Cory Booker did not have high expectations for his visit to the Kretchmer Homes in Newark's South Ward. This was Sharpe James territory, and no matter what Booker said or did, on May 14, the vote out of the manila cinderblock meeting room, also known as South Station Voting District 49, would belong to James. "I can't really tell what the vote will be, but people here are happy with Mayor James," said Nannie Fitts, president of the Tenants Association. Nevertheless, for Booker, it would be one of the most memorable afternoons of his long campaign for mayor.

Booker had attended the Tenants Association's meeting the month before, but only James had been allowed to speak. Fitts, who had lived in the Kretchmer Homes senior housing facility for 20 years, had made sure he was invited back for his turn this month.

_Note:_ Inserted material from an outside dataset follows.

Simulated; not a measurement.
{"formula": "Mn3TiP6Te2O24", "space_group": "R3", "property": "Bader charges", "method": {"name": "r²SCAN+U (U = 1.7 eV on Mn and 1.4 eV on Ti), with Bader's analysis of the density", "program": "our DFT code", "known_error": "In our tests on over 100 crystals, our DFT code's and VASP's mean charges of an element differed by 0.01 e in the median, and by about 0.3 e at most, in perchlorates, where our DFT code's match a calculation with all the electrons."}, "notes": ["Sites are numbered by element in the order of the structure's list, and are given only where an element's atoms differ by 0.05 e or more.", "A Bader charge is not an oxidation state: in a salt it's usually smaller, and in an alloy it also counts how the atoms share the space.", "Our own script averages the atoms' charges, and gives any maximum of the density on a bond between two like atoms of a non-metal or metalloid to those atoms.", "The values leave out spin–orbit coupling.", "The remaining notes are on the crystal's structure and ground state.", "In our tests on oxides of divalent Mn or Ni, the gap in r²SCAN with a U was mostly too narrow, by up to 1.8 eV.", "With spin–orbit coupling a gap in r²SCAN+U is usually too narrow, so it needn't be nearer the real one than the gap without.", "r²SCAN+U can choose the wrong magnetic order, or give one to a crystal that really has none."], "caution": "The crystal's structure or ground state is in some doubt; see the notes after the results.", "values": {"mean_charges_e": {"Mn": 1.62, "Ti": 2.51, "P": 3.87, "Te": 2.51, "O": -1.48}, "charges_of_unlike_sites_e": {"Mn1": 1.59, "Mn2": 1.66, "Mn3": 1.61, "O1": -1.41, "O2": -1.55, "O3": -1.51, "O4": -1.48, "O5": -1.55, "O6": -1.54, "O7": -1.46, "O8": -1.38}, "mean_basin_volumes_Å3": {"Mn": 10.7, "Ti": 6.8, "P": 2.9, "Te": 18.4, "O": 16.0}}, "structure": {"cell": {"a": 8.795, "c": 21.819}, "sites": [["Mn", "3a", 0, 0, 0], ["Mn", "3a", 0, 0, 0.1808], ["Mn", "3a", 0, 0, 0.4913], ["Ti", "3a", 0, 0, 0.6821], ["P", "9b", 0.0264, 0.6681, 0.7417], ["P", "9b", 0.0396, 0.3716, 0.2451], ["Te", "3a", 0, 0, 0.3471], ["Te", "3a", 0, 0, 0.8566], ["O", "9b", 0.0089, 0.8393, 0.4091], ["O", "9b", 0.0266, 0.7935, 0.0169], ["O", "9b", 0.0126, 0.1894, 0.2552], ["O", "9b", 0.0218, 0.1958, 0.6322], ["O", "9b", 0.1194, 0.676, 0.8003], ["O", "9b", 0.1085, 0.4511, 0.1837], ["O", "9b", 0.1633, 0.6697, 0.4047], ["O", "9b", 0.1743, 0.4919, 0.5795]], "relaxed_in": "r²SCAN+U (U = 1.7 eV on Mn and 1.4 eV on Ti)", "starting_structure": "a calculated one from the Materials Project"}, "ground_state": {"method": "r²SCAN+U", "program": "our DFT code", "energy_above_hull_meV_per_atom": 103, "magnetic_order": "ferrimagnetic", "kind_of_order_is_decided_in_this_method": false}, "notes_on_the_results": {"notes": ["The basins leave out 2% of the cell, where the density is under 0.001 electrons per bohr³.", "The remaining notes are on the crystal's structure and ground state.", "The magnetic order is undecided, since the lowest states are too close to rank with confidence.", "The gap depends on the order: in r²SCAN+U and on the same k-points, another state, with opposed spins and no net moment, has a gap that is 0.09 eV narrower.", "The ground state's band edges weren't searched for again with spin–orbit coupling, so its gap with that may be too wide."]}, "run_times": {"this_property": ["Our DFT code, r²SCAN+U single point with Bader charges (36 atoms, 128 k-points, spin-polarised): 2.7 min on 16 vCPUs (Intel Xeon)."]}}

Of the 30 people in the room, however, only a few applauded politely when Fitts introduced Booker. Several city officials, wearing blue "Sharpe James for Mayor" stickers on their suits, continued talking loudly in the back.

"When my father came up from North Carolina, he worked on Ken Gibson's campaign," Booker said, seeking a connection with the audience. It had been 10 years since the Yale Law School student had come to Newark as a volunteer, four years since he had been elected to the City Council, but his privileged suburban upbringing and education were a hurdle to overcome whenever he spoke in places like the Kretchmer Homes.

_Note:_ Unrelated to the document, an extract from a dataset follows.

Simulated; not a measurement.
{"formula": "KPuO(PO4)", "space_group": "C2/c", "property": "magnetic ground state among collinear orders", "method": {"name": "r²SCAN+U (U = 1 eV on Pu)", "program": "dft", "known_error": "Our tests don't give its error for the magnetic order of a compound of Np or Pu, and it can choose the wrong order, or give one to a crystal that really has none."}, "notes": ["The moments are spins alone, and a site's is that within a sphere whose radius is about 0.4 of its atom's shortest bond.", "A label such as O1 counts that element's sites, in the structure's order.", "The values with spin–orbit coupling rest on a further run, with no atom moved and the spins started along c. All the others leave it out. A small change in an actinide's spin doesn't show that the coupling matters little.", "The moments on plutonium are the spins alone, without the orbital moment, which opposes the spin and is usually as large or larger. The real moments on plutonium, and their order, may be quite different, or they may vanish."], "caution": "Some of these results are doubtful; see the notes after them.", "structure": {"cell": {"a": 7.244, "b": 9.565, "c": 7.832, "beta": 115.19}, "sites": [["K", "4e", 0, 0.3388, 0.25], ["Pu", "4a", 0, 0, 0], ["P", "4e", 0, 0.6854, 0.25], ["O", "4e", 0, 0.0726, 0.25], ["O", "8f", 0.0839, 0.221, 0.6371], ["O", "8f", 0.1705, 0.4104, 0.8869]], "relaxed_in": "r²SCAN+U (U = 1 eV on Pu)", "starting_structure": "a calculated one from the Alexandria database"}, "values": {"magnetic_order": "ferromagnetic", "kind_of_order_is_decided_in_this_method": false, "net_moment_μB_per_formula_unit": 4.0, "magnetisation_T": 0.38, "site_moments_μB": {"Pu": 3.46, "O1": -0.1}, "with_spin_orbit": {"sizes_of_spin_moments_μB": {"Pu": 3.3}, "net_spin_moment_μB_per_formula_unit": 3.85}, "without_it_on_the_same_k_points": {"sizes_of_spin_moments_μB": {"Pu": 3.46}, "net_spin_moment_μB_per_formula_unit": 4.0}, "list_of_orders": [{"order": "parallel spins", "energy_meV_per_magnetic_atom": 0}, {"order": "spins opposed in none of the Pu–Pu pairs at 3.92 Å and half at 6.00 Å", "energy_meV_per_magnetic_atom": 0.1}, {"order": "spins opposed in none of the Pu–Pu pairs at 3.92 Å and all at 6.00 Å", "energy_meV_per_magnetic_atom": 0.3}, {"order": "spins opposed in half of the Pu–Pu pairs at 3.92 Å and half at 6.00 Å", "energy_meV_per_magnetic_atom": 7.2}, {"order": "spins opposed in all of the Pu–Pu pairs at 3.92 Å and all at 6.00 Å", "energy_meV_per_magnetic_atom": 12.1}]}, "ground_state": {"method": "r²SCAN+U", "program": "dft", "energy_above_hull_meV_per_atom": 25}, "notes_on_the_results": {"notes": ["By their coarse meshes of k-points, the list's energies can be several meV off.", "The magnetic order is undecided, since the lowest states are too close to rank with confidence. One of them has opposed spins and no net moment, and the values are for another. The pairs that O bridges at over 140° are Pu–O–Pu at 3.92 Å (141°).", "This is the lowest state found from nine collinear starts. The list's distances and energies, per Pu, are from rougher runs with fewer k-points, on the structure relaxed from parallel spins. With the full k-points, and relaxed only where that promised a gain, the best other state lies 0.2 meV per Pu higher. The list leaves out further states, from +7.4 up.", "The electrons with a U may settle in several states, and this is the lowest that a search found in this cell."]}}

"I'm the beneficiary of a lot of struggle ‹ people like Ken Gibson, people like Ivy Turner, people like Sharpe James who fought for our rights as African-Americans," he said. "They did a lot of good things, but it's been 32 years since Ken Gibson and Sharpe James were elected. It's time for new leadership."

Booker could barely be heard over the cacophony of loud conversations, shouted interruptions, the chanting from the hall outside, and the constant blaring over a bullhorn of a woman who insisted that she too was running for mayor and deserved to be heard just as much as Booker.

The Housing Authority officials with the stick-on Sharpe James badges watched with pleasure. When Booker tried to talk about his early years as a resident activist driving the drug dealers out of the Brick Towers housing complex, an older man in a Yankees jacket started shouting, "They tore the building down! What did you protect? You can't sell drugs on dry land!"

"I still live in Apartment 6C," Booker insisted. In fact, Booker had held a press conference that morning in front of the Brick Towers. But the man in the Yankees jacket kept insisting that the towers were no longer there and continued to shout Booker down, pausing only when he could no longer be heard himself over the insistent demands of the woman with the bullhorn.

A security guard stood holding the arm of the man in the Yankees jacket, but made no real attempt to move him out of the room.

"Let's have order!" Fitts urged, and Booker kept talking, although few were listening.

Then, to the surprise of all but the Housing Authority officials who had called him, Sharpe James strode into the room, fresh from his official announcement speech. "The Real Deal," he said, pumping his right fist and intoning the new campaign slogan Governor McGreevey's campaign consultant, Brad Lawrence, had coined for him. "The Real Deal. For Newark."

The woman with the bullhorn kept blaring, "I'm a candidate for mayor too. I'm running too."